Looking back on that summer, I think about the people and the good times we shared as we worked and played. We learned to work for pay and had so much innocent fun. I also remember the day, forty+ years ago now, when I heard the news that Larry Shelton had been killed in Vietnam, fighting as a soldier for his country. I think about the years that I’ve lived since then, the minutes, days, weeks and months that he has missed. That his life was predestined to be so short is a mystery. It brings me warmth and pleasure now, to have made him laugh on that sunny day in the back of the pickup, and to know he had fun on those hot afternoons at Thomas ‘Crick’, before the too-soon approaching darkness and stillness of death.
 
 
Larry Dean Shelton  Oct 28 1950- Oct 11 1970

 

2 comments:

Anonymous said...

Hi, Mom... I liked this one a lot.
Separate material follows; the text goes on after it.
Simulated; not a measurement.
{"formula": "IrIn5", "space_group": "Pmma", "property": "orbital make-up of the electronic states", "method": {"name": "r²SCAN, with Löwdin's projections of the states", "program": "our DFT code", "known_error": "In our tests on 61 crystals, our DFT code and VASP agreed within 0.05 eV on a centre and 1 point on a share nine times in ten, but another choice of orbitals often changes a share by 10 to 60% of itself, and typically moves a centre by 0.1 eV, or by 0.3 for an early metal's d and 0.7 for a metal's p."}, "notes": ["Our DFT code projects the states on free atoms' orbitals, made orthogonal by Löwdin's method, and our own script averages over energy, so counts and shares are approximate.", "A shell's centre is the mean energy of the middle 80% of its filled states, over all its element's atoms, and its marks are the means around their 10% and 90% points. Its count includes its share of the bonds, so a formally empty shell has one too.", "Energies are from the Fermi level, and states are counted down to −12 eV, or −17 for In 5s and In 5p. A shell may have gaps between its marks, so its centre is a mean and needn't be a level. Weight in a distant band can pull a mark far out, and the centre too.", "Densities of states are of both spins, and are converged to about 5%, except beside narrow peaks and in dips. Those at the Fermi level are averaged over about 0.1 eV, so beside a steep edge they take in its tail.", "The rest of the states lies in shells that aren't named, such as most elements' outer s, or in no orbital, as between the atoms. Most metals' empty p shells aren't projected on, so their neighbours' counts and shares take in part of that weight.", "These states are calculated without spin–orbit coupling, which would split In 5p and Ir 5d."], "values": {"filled_shells": {"Ir 5d": {"electrons_per_atom": 8.2, "centre_eV": -2.73, "lower_mark_eV": -4.5, "upper_mark_eV": -1.1}, "In 5s": {"electrons_per_atom": 1.1, "centre_eV": -5.34, "lower_mark_eV": -8.9, "upper_mark_eV": -1.5}, "In 5p": {"electrons_per_atom": 1.9, "centre_eV": -3.64, "lower_mark_eV": -8.0, "upper_mark_eV": -0.6}}, "states_at_the_fermi_level_per_eV_per_atom": 0.33, "mean_states_per_eV_per_atom_in_ranges_from_the_fermi_level": {"−1.5 to 0 eV": 0.46, "−0.3 to 0 eV": 0.36, "0 to 0.3 eV": 0.31, "0 to 1.5 eV": 0.35}, "shares_at_the_fermi_level_percent": {"In 5p": 57, "In 5s": 20, "Ir 5d": 18, "the rest": 5}, "states_at_the_fermi_level_per_eV_per_atom_of_its_element": {"Ir 5d": 0.35, "In 5s": 0.079, "In 5p": 0.23}}, "structure": {"cell": {"a": 8.874, "b": 4.182, "c": 7.378}, "sites": [["Ir", "2e", 0.25, 0, 0.1987], ["In", "2a", 0, 0, 0], ["In", "2e", 0.25, 0, 0.5704], ["In", "2f", 0.25, 0.5, 0.9102], ["In", "4j", 0.06, 0.5, 0.3139]], "relaxed_in": "r²SCAN", "starting_structure": "a calculated one from the Alexandria database"}, "ground_state": {"method": "r²SCAN", "program": "our DFT code", "energy_above_hull_meV_per_atom": 16, "magnetic_order": "none"}, "notes_on_the_results": {"notes": ["Within 1.5 eV of the Fermi level the density of states, per eV and atom and averaged over about 0.1 eV, is highest (0.53) at the lower end of that range. Within 1.5 eV of the Fermi level it is lowest (0.20) at +0.65 eV."]}, "run_times": {"this_property": ["Our DFT code, r²SCAN single point with density of states (12 atoms, 180 k-points, 1,152-point k-mesh for the density of states): 35 s on 16 vCPUs (AMD EPYC)."]}}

I liked that you added the bit about Grandpa staying in the city to work, while you spent your summers on the farm. It helps to give a clearer picture of your family dynamic, and back story for the tales of your youth. Overall, very nicely done!

JoAnn

Peter Jones said...

I really enjoyed it, Mom! It is well told, it really held my interest. I'm a little aghast that you threw poor Bill's hat out of the truck and he didn't get it back! I liked how you said he wore it "jammed down." It sure is fun that I can picture just where you did all of this and that I picked berries in the same area for pay when I was young. It must have been so fun to be with your cousins for the entire summer. I like how you brought Larry into the story as a focal point to draw several descriptive scenes together. :-) Great post!